Combining Quasiparticle Self-Consistent $GW$ and Machine-Learned DFT+$U$ in Search of Half-Metallic Heuslers

Abstract

Half-metallic Heusler compounds are of significant interest for spintronics. For device fabrication, compounds that can be epitaxially grown on III-V semiconductors are particularly attractive. We present a first-principles investigation of four Co-based and two Ni-based Heusler compounds that are lattice-matched to InAs. The results of density functional theory (DFT) using semi-local and hybrid functionals are compared to quasiparticle self-consistent $GW$ (QPGW). We also consider DFT with machine-learned Hubbard $U$ corrections [npj Computational Materials 6, 180 (2020)] with a new Bayesian optimization (BO) objective function to determine the $U$ values that yield the closest agreement with the QPGW band structure and magnetic moments. We find that DFT+U(BO) can adequately reproduce the key QPGW features in most cases. Our results reveal a strong method dependence of the degree of spin polarization at the Fermi level and, in some cases, even the dominant spin channel (majority or minority). Of the materials studied here, Co$_2$TiSn and Co$_2$ZrAl are the most likely to be half-metals, and Co$_2$MnIn is likely to be a near-half-metal.

Figures (5)

• Figure 1: Band structure and element-resolved DOS of Co$_2$MnSn calculated using (a) PBE, (b) HSE, (c) QPGW, and (d) PBE+U(BO). In the band-structure panels, the majority and minority spin channels are shown in blue and red, respectively. In the DOS panels, the majority and minority spin components are plotted on the left and right sides, respectively. The rightmost panels present a magnified view of the DOS around the Fermi level.
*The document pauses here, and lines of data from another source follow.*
First-principles data

When Li2Ni3Ga in R-3m is calculated with PBEsol, the energy of formation is -0.20 eV per atom.
When MgSiN2 in P3m1 is calculated with GW (G0W0 from PBE), the calculated band gap is 3.03 eV. Experimentally, MgSiN2 (wurtzite-type superstructure, orthorhombic, Pna21) has a band gap of 5.6 eV (powder, X-ray absorption and emission spectroscopy).
When ZnSnBr6 in R-3 is calculated with PET-OMat-S (machine-learned potential), the bulk modulus is 21 GPa.
We ran r2SCAN on BiTlS2 in R-3m (biaxial ε_∥ = +1.5%, (0001) plane) and found that its volume is 27.6 Å³ per atom. Experimentally, unstrained BiTlS2 (R-3m) has a volume of 26.59 Å³/atom (295 K, diffraction).
When GeBiSb3Te7 in P3m1 (biaxial ε_∥ = -1.5%, (11-20) plane) is calculated with rev-vdW-DF2, the strain normal to the (11-20) plane is 0.868 %.
When Al3Ni3Zr2Hf in Amm2 (biaxial ε_∥ = +1.5%, (001) plane) is calculated with PBEsol, the density of states within about 0.2 eV of the Fermi level is 0.499 states/eV per atom, the energy relative to the unstrained cell is 5.368 meV/atom and the mean in-plane stress, positive in tension is 3.497 GPa.
When Ti6BSi2 in P-62m (biaxial ε_∥ = +1.6%, (0001) plane) is calculated with PBEsol, the density of states within about 0.2 eV of the Fermi level is 0.634 states/eV per atom, the energy relative to the unstrained cell is 6.674 meV/atom and the mean in-plane stress, positive in tension is 4.726 GPa.
We ran LDA on MoNbN2 in P-3m1 and found that its density of states within about 0.2 eV of the Fermi level is 0.374 states/eV per atom and its mean Fermi velocity is 6.297 10⁵ m/s.
When ZnNi2LaSi in I4mm is calculated with RPBE (remark: doubtful: it includes the strain energy of another functional's geometry), the energy of formation is -0.49 eV per atom.
We ran PBEsol on HfGeSi2O8 in I-4m2 and found that its density is 5.962 g/cm³, its mean distance to the nearest neighbour is 1.699 Å, its lattice constant a is 6.360 Å, its lattice constant c is 5.993 Å and its mean distance from the Ge site to its 8 nearest neighbours is 2.107 Å.
When SnMn6GeC2 in P4/mmm (uniaxial strain ∥ [001]: +1%) is calculated with PBE, the density of states within about 0.2 eV of the Fermi level is 0.771 states/eV per atom, the spin polarisation near the Fermi level is -38.65 %, the largest spin moment on one atom is 1.366 μB, the energy relative to the unstrained cell is 1.289 meV/atom and the uniaxial stress, positive in tension is 3.441 GPa.
We ran r2SCAN on Sc2GeSnO7 in Cm and found that its mean electron mass is 0.52 electron masses.
We ran PBE0@PBE on cubic perovskite AlYO3 (at 2.5 GPa) and found that its calculated band gap is 5.42 eV.
When NaCl in Fm-3m (constrained to the NaBr lattice) is calculated with PBEsol, the mean distance to the nearest neighbour is 2.967 Å and the mean distance from the Cl site to its 6 nearest neighbours is 2.967 Å.
We ran SevenNet-0 (machine-learned potential) on AlGaPSb in Pmm2 and found that its volume is 24.9 Å³ per atom.
We ran vdW-DF-cx on β-brass (ZnCu) (biaxial ε_∥ = -1.2%, (110) plane) and found that its density of states within about 0.2 eV of the Fermi level is 0.236 states/eV per atom, its mean Fermi velocity is 13.15 10⁵ m/s, its energy relative to the unstrained cell is 3.772 meV/atom and its mean in-plane stress, positive in tension is -4.109 GPa.
When InLa2ScO6 in R3 is calculated with r2SCAN (remark: doubtful), the hole mass (harmonic mean over directions) is 1.533 m_e.
We ran PBE on Li5In3O4 in Pm and found that its hole mass (harmonic mean over directions) is 1.506 m_e.
When KI in P6_3/mmc (at 2 GPa) is calculated with PBE, the volume is 40.6 Å³ per atom. Experiment gives KI (Fm-3m) at ambient pressure a volume of 43.78 Å³/atom (diffraction).
When Li8S3O in Pm-3m is calculated with PBE0@PBE, the calculated band gap is 4.74 eV.
We ran SevenNet-l3i5 (machine-learned potential) on In6PtGe2O9 in Fm-3m (+1.5% biaxial strain in the (001) plane, other dimensions held) and found that its energy relative to the unstrained cell is 5.033 meV/atom and its mean in-plane stress, positive in tension is 3.498 GPa.
We ran PBE+D3(BJ) on hexagonal ZnSe and found that its bulk modulus is 63 GPa. In experiments on ZnSe (F-43m), the bulk modulus is 62.4 GPa.
We ran rev-vdW-DF2 on Mo4S5SeTe2 in P3m1 (biaxial ε_∥ = -4.5%, (0001) plane) and found that its volume is 18.5 Å³ per atom.
We ran PBE on La2FeAlO6 in P4/mmm (remark: doubtful) and found that its net moment is 0.25 μB per atom.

Crystal, Symmetry, Case, Theory, Remark, Result, expt.
GaAl₂PSb₂ (010) surface, Cm, film thickness 8.4 Å, HSEsol, -, calculated min. direct gap 1.631 eV, -
In₂CS, P4̄m2, -, MS1, -, volume per atom 21.0 Å³/atom, -
SrLiSn, P6̄m2, -, r2SCAN+SOC, -, density of states N(E) averaged over approximately EF ± 0.4 eV 0.259 states/eV per atom, -
AlB2-type NbB2, P6/mmm, -, SevenNet-l3i5 (machine-learned potential), -, volume per atom 9.4 Å³/atom, -
BaAuGe, P-6m2, "(11-20) surface, 11.1 Å film", PBEsol, -, work function φ 3.34 eV, -
TiPd₄Ni₃Ge₄ (001) surface, P4̄2m, film thickness 6.4 Å, HISS, -, calculated band gap 0.00 eV, -
PtCu3, I4/mmm, -, HSE06, -, calculated band gap 0.00 eV, "PtCu3 (disordered fcc (A1), Fm-3m): band gap = 0 eV (metallic, no gap)"
FePd4CoPt3, Cm, -, r²SCAN, -, density of states N(E) averaged over approximately EF ± 0.4 eV 0.800 states/eV per atom; spin polarisation in the vicinity of the Fermi level -33.45 %; max. atomic spin moment ms 3.417 μ_B, -
Ba₃SiO₅, I4/mcm, "Rh substitutional on Si (Rh_Si), substitution level 1/4", B3PW91, -, calculated occupied-unoccupied gap 2.275 eV; total spin moment per cell 1 μ_B; max. atomic spin moment ms 0.560 μ_B, -
Cs₂H₂SSe, P1, "neutral H vacancy (V_H) (next to 1 S), 36 atoms/cell", HLE17, -, total spin moment per cell 1 μ_B, -
Ti₂VS₃, P6₃22, -, HSE06, doubtful: it includes the strain energy of another functional's geometry, alloy formation enthalpy from the P63/mmc parent compounds TiS and VS -0.922 meV per atom, -
Cu2AlGaSeTe3, Cm, -, MACE-MPA-0 (machine-learned potential), -, volume per atom 26.9 Å³/atom, -
InGa₄N₂As₃ (112̄0) surface, R3m, film thickness 5.6 Å, PBEsol, doubtful: the cell's symmetry or starting geometry may have kept it from a lower structure, calculated min. direct gap 0.513 eV, -
Al₄PAs₂Sb, I4̄2m, "Sn substitutional on Al (Sn_Al), substitution level 1/16", HSE06, -, calculated largest eigenvalue gap in the neighborhood of the Fermi level 1.368 eV; calculated occupied-unoccupied gap 0.000 eV, -
MnRh₃Pt (010) surface, P2₁/m, film thickness 5.7 Å, PBEsol, not the ground state, mean nearest-neighbour (NN) spacing 2.590 Å; slab thickness between the outermost nuclei 3.821 Å; minimum interatomic distance 2.548 Å, -
RaMoF₆, R3̄m, "Cl substitutional on F (Cl_F), substitution level 1/18", r²SCAN, -, total spin moment per cell 6 μ_B; max. atomic spin moment ms 1.249 μ_B, -
NaCu₂N, P4/mmm, -, RPA@r2SCAN, doubtful: the cell and its end members may not have kept one structure, alloy formation enthalpy from the Pm3̄m parent compounds Cu₃N and Na₃N -158.3 meV per atom, -
Ti₄AuC₂As (112̄0) surface, P6̄m2, film thickness 4.6 Å, r2SCAN+SOC, -, work function φ 3.96 eV, -
Zr₄NiGa (100) surface, I422, film thickness 6.7 Å, r²SCAN, -, work function φ 3.15 eV, -
CaMnCl₆, C2, "freestanding sheet, 1-layer", HISS, -, calculated band gap 2.96 eV, -
Pt₄Sn, C2/c, "neutral Sn vacancy (V_Sn), 30-atom host supercell, Pt-rich regime", HSE06, doubtful: it includes the strain energy of another functional's geometry, energy of formation 1.45 eV, -
MnFe2Si, Fm-3m, "Cr substituting for Mn, 1 in 8", PBEsol, -, density of states N(E) averaged over approximately EF ± 0.4 eV 0.870 states/eV per atom; spin polarisation in the vicinity of the Fermi level 83.25 %; total spin moment per cell 22.99 μ_B; max. atomic spin moment ms 2.450 μ_B, -
ordered Cd₀.₇₅Zn₀.₂₅S (112̄0) surface, R3m, film thickness 8.1 Å, HSE06, -, calculated band gap 2.80 eV, -
Ti₆GaSn₂, P31m, "neutral Sn self-interstitial (Snᵢ), 27 atoms/cell", PBEsol, -, maximum atomic displacement in the host lattice 1.613 Å, -
Mg₂Mo₄Ni₅Rh, I4/mmm, -, r²SCAN, -, volume per atom 13.4 Å³/atom, -
YCu₆O₈Cl, Fm3̄m, "Ni substitutional on Cu (Ni_Cu), substitution level 1/12", PBEsol, -, substitutional energy -0.45 eV, -
SrCa₃Hf₄Sb₈, R3̄m, -, PET-OMat-S (machine-learned potential), -, elastic constant C44 44.19 GPa; maximum zone-centre vibrational frequency of the computational cell 182.2 1/cm; alloy formation enthalpy from the R3̄m parent compounds CaHfSb₂ and SrHfSb₂ 4.349 meV per atom; Voigt-Reuss-Hill Poisson ratio ν_VRH 0.294; polycrystalline P-wave velocity 3.656 km/s; transverse acoustic velocity vT in polycrystalline form 1.975 km/s, -
La₂Pt₂Si₃Ge, Amm2, -, r²SCAN, -, ΔEf -1.11 eV per atom, -
tetragonal zircon BiVO₄, -, "Ag substitutional on vanadium (Ag_V), substitution level 1/6", DD-r2SCANH, doubtful, total spin moment per cell 2 μ_B, -
Ga₄Al₃P₃As₄, Cm, -, r2SCAN50, -, calculated largest eigenvalue gap in the neighborhood of the Fermi level 4.113 eV; calculated occupied-unoccupied gap 4.113 eV, -
TaWMo₃ (010) surface, Cm, film thickness 4.5 Å, r²SCAN, -, density of states N(E) averaged over approximately EF ± 0.2 eV 1.118 states/eV per atom, -
HgInPSe (112̄0) surface, R3m, film thickness 6.3 Å, WC, -, valence band maximum below the vacuum level 5.29 eV, -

The total magnetic moment (MM, in $\mu B$) and spin polarization percentage at the Fermi level (SP%) are listed for each method. Negative spin polarization indicates that the minority spin channel is dominant around the Fermi level. The dashed box in (c) highlights the flat minority-spin band near the Fermi level that gives rise to the minority-dominated spin polarization in the QPGW results.
• Figure 2: Orbital-resolved DOS of Co$_2$MnSn calculated using (a) PBE, (b) HSE, (c) QPGW, and (d) PBE+U(BO), compared to the resonant photoemission spectroscopy (RPES) spectra of Co-3$d$ and Mn-3$d$, reproduced with permission from Ref. 2015_Baral_ExpCo2MnSbPESDFT_JournAlloyComp. The computed spectra are broadened by a Gaussian with $\sigma = 0.77\,\mathrm{eV}$ to simulate the resolution of the experiment. All spectra are normalized to the same maximum intensity. The satellite features between $-6\,\mathrm{eV}$ and $-2\,\mathrm{eV}$ in the experimental spectrum of Co-3$d$ are attributed in Ref. 2015_Baral_ExpCo2MnSbPESDFT_JournAlloyComp to excitation effects that are not captured by the electronic structure methods used here.
• Figure 3: Band structure and element-resolved DOS of Co$_2$MnIn calculated using (a) PBE, (b) HSE, (c) QPGW, and (d) PBE+U(BO). In the band-structure panels, the majority and minority spin channels are shown in blue and red, respectively. In the DOS panels, the majority and minority spin components are plotted on the left and right sides, respectively. The rightmost panels present a magnified view of the DOS around the Fermi level. The total magnetic moment (MM, in $\mu B$) and spin polarization percentage at the Fermi level (SP%) are listed for each method. Negative spin polarization indicates that the minority spin channel is dominant around the Fermi level.
• Figure 4: Band structure and element-resolved DOS of Co$_2$TiSn calculated using (a) PBE, (b) HSE, (c) QPGW, and (d) PBE+U(BO). In the band-structure panels, the majority and minority spin channels are shown in blue and red, respectively. In the DOS panels, the majority and minority spin components are plotted on the left and right sides, respectively. The rightmost panels present a magnified view of the DOS around the Fermi level. The total magnetic moment (MM, in $\mu B$) and spin polarization percentage at the Fermi level (SP%) are listed for each method.
• Figure 5: Band structure and element-resolved DOS of Co$_2$ZrAl calculated using (a) PBE, (b) HSE, (c) QPGW, and (d) PBE+U(BO). In the band-structure panels, the majority and minority spin channels are shown in blue and red, respectively. In the DOS panels, the majority and minority spin components are plotted on the left and right sides, respectively. The rightmost panels present a magnified view of the DOS around the Fermi level. The total magnetic moment (MM, in $\mu B$) and spin polarization percentage at the Fermi level (SP%) are listed for each method. Negative spin polarization indicates that the minority spin channel is dominant around the Fermi level.